Petrol prices have surged across Nigeria, with many filling stations now selling Premium Motor Spirit (PMS) at nearly N1,000 per litre. The spike in fuel costs comes as global crude oil prices rise sharply, triggered by ongoing hostilities between Israel and Iran that have unsettled oil markets and investors worldwide.

From Lagos to Abuja and Kano, motorists are feeling the financial pressure, as filling stations adjust their pump prices in response to global oil dynamics. The rapid rise in prices has already started to affect transportation fares and the daily operations of businesses and households.

The Israel-Iran conflict has caused significant disruptions in global oil supply chains. Brent crude, a major international benchmark, climbed by over 11 percent, moving from $66.45 to $74.23 per barrel, with an intraday peak of $78.50. West Texas Intermediate (WTI), the US benchmark, jumped over 14 percent to reach $77.62 per barrel. These increases mark the highest price levels since January and reflect mounting fears of a broader regional escalation.

Analysts have warned that any retaliation from Iran, especially following recent US airstrikes on nuclear facilities, could send oil prices soaring even further. Iran, as the third-largest oil producer in the region, contributes significantly to global oil supply. A disruption in its output or a closure of the Strait of Hormuz could lead to major supply shortages worldwide.

While Nigeria stands to benefit from higher oil export revenues, the domestic consequences are severe. Despite being a crude oil producer, the country relies heavily on imported refined products or private sector refiners, whose operations are tied to global pricing.

A significant factor in the recent fuel price adjustments is the change in ex-depot pricing by Dangote Refinery and Petrochemical Limited. The refinery increased its gantry price from N825 to N880 per litre. Following this, affiliated stations such as MRS and AP in Lagos revised their pump prices upward to N925 and N910 respectively.

However, not all stations have updated their displayed prices. Some are still showing old rates such as N870 while actually selling at higher prices, leading to confusion and frustration among consumers. Motorists have complained about being misled by price boards, only to discover inflated prices at the pump.

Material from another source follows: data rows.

These calculated values have been blurred a little, so none is exact.

We consider Zn_Al or Zn_In at the In0.5Al0.5As/InP(001) interface (sheet concentration of 0.72×10¹⁴ atoms/cm²), for which the approximate r2SCAN segregation energy (from the interior of InP) is -0.07 eV.
The approximate HSE06 number for the binding energy (positive if they attract) (between neutral defects) of In on Ga's site next to interstitial Ga in wurtzite GaN (P63mc) is 0.48 eV.
Note on Sn_Al or Sn_Ga at the Al0.25Ga0.75N/GaN(0001) interface (sheet concentration of 2.85×10¹⁴ atoms/cm²): partition energy (inside Al0.25Ga0.75N less inside GaN) with approximate r2SCAN is about -0.01 eV.
Approximate r2SCAN energy relative to the main interface site (in place of As, in the interior of In0.25Ga0.75As) for O_As at the In0.25Ga0.75As/GaAs(001) interface (sheet concentration of 1.56×10¹⁴ atoms/cm²): -0.1 eV.
At the approximate r2SCAN level, the energy relative to the main interface site (as an interstitial, in the interior of Si0.75Ge0.25) for Br as an interstitial at the interface of Si0.75Ge0.25 on Si(001) (1.69×10¹⁴ per cm²) (remark: the alloy is an ordered stand-in) is about -0.04 eV.
We consider the (Hf_In–F_i) defect complex in IGZO (P2/m, No. 10, ordered arrangement of the alloy atoms) (remark: Hf_In–F_i(+2) can rearrange into a lower defect; the host may rearrange around Hf_In–F_i(+1); Hf_In–F_i can rearrange into a lower defect), for which the approximate HSE06 transition level above valence band (+2/+1) is -0.07 eV.
We consider the (Ca_Ga–Ti_Ga) defect complex in monoclinic gallium oxide (remark: at or just beyond a band edge in HSE06), for which the approximate r2SCAN transition level above valence band (0/-1) is 4.03 eV.
Using approximate r²SCAN+rVV10 with HSE06 band edges, we find that the electron barrier from the lower sheet into the upper for PtSeTe on PtSSe is about -0.35 eV.
With the approximate HSE06 functional, the binding energy (positive if they attract) (between neutral defects) for the (Vac_O–Vac_O) defect complex in cubic indium oxide works out to 0.72 eV.
Using approximate r²SCAN with hybrid band edges, we find that the electron barrier for an Y0.7Ti0.3O1.65/GaN gate stack (remark: a learned potential made the glass; this method failed a lab check: barrier for electrons) is about 1.3 eV.
For Br as an interstitial at the interface of Ge on Si(110) (1.59×10¹⁴ per cm²) (remark: another sort of site lies lower), approximate HSE06 gives the energy relative to the main interface site (as an interstitial, in the interior of Ge) as 0.03 eV.
For a trigonal Ti6O(10-11) contact to tetragonal ZnGa2S4(100) (remark: this method failed a lab check: a barrier's change between two metals on one substrate), the electron barrier at the approximate r²SCAN+rVV10 with HSE06 band edges level of theory is 1.0 eV.
Property: transition level below conduction band (0/-2); system: the (C_Al–Cl_O) defect complex in corundum (alumina) (remark: C_Al–Cl_O(-2) can rearrange into a lower defect; C_Al–Cl_O(-2) has rearranged away from the named sites; C_Al–Cl_O can rearrange into a lower defect); approximate HSE06 value: about 2.6 eV.
Estimated lowest energy found relative to the nearest pair (charge 0, 3.79 Å apart) for the (Vac_O–Vac_Zn) defect complex in zinc oxide (approximate r2SCAN): 1.3 eV.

In Abuja, major independent marketers like Mobil, A.A Rano, and Eternal are now selling PMS at N955 per litre. Others, like NIPCO along Airport Road, have raised prices to N950. Commercial drivers say they are buying less fuel due to limited funds, and many are anticipating further fare increases if prices continue to climb.

In Kano, prices have hit N960 per litre at some stations such as Fara-fara and Oribi. MRS Oil, known for selling Dangote-refined products, has set its price at N945. Long queues were observed at stations offering relatively lower rates. Meanwhile, several filling stations along major roads remained closed, possibly due to supply challenges or hesitation to sell at current high prices.

Chinedu Ukadike, spokesperson for the Independent Petroleum Marketers Association of Nigeria (IPMAN), explained that the price surge is a direct result of rising crude prices and exchange rate volatility. He said Dangote Refinery, despite being based in Nigeria, cannot operate outside global market realities.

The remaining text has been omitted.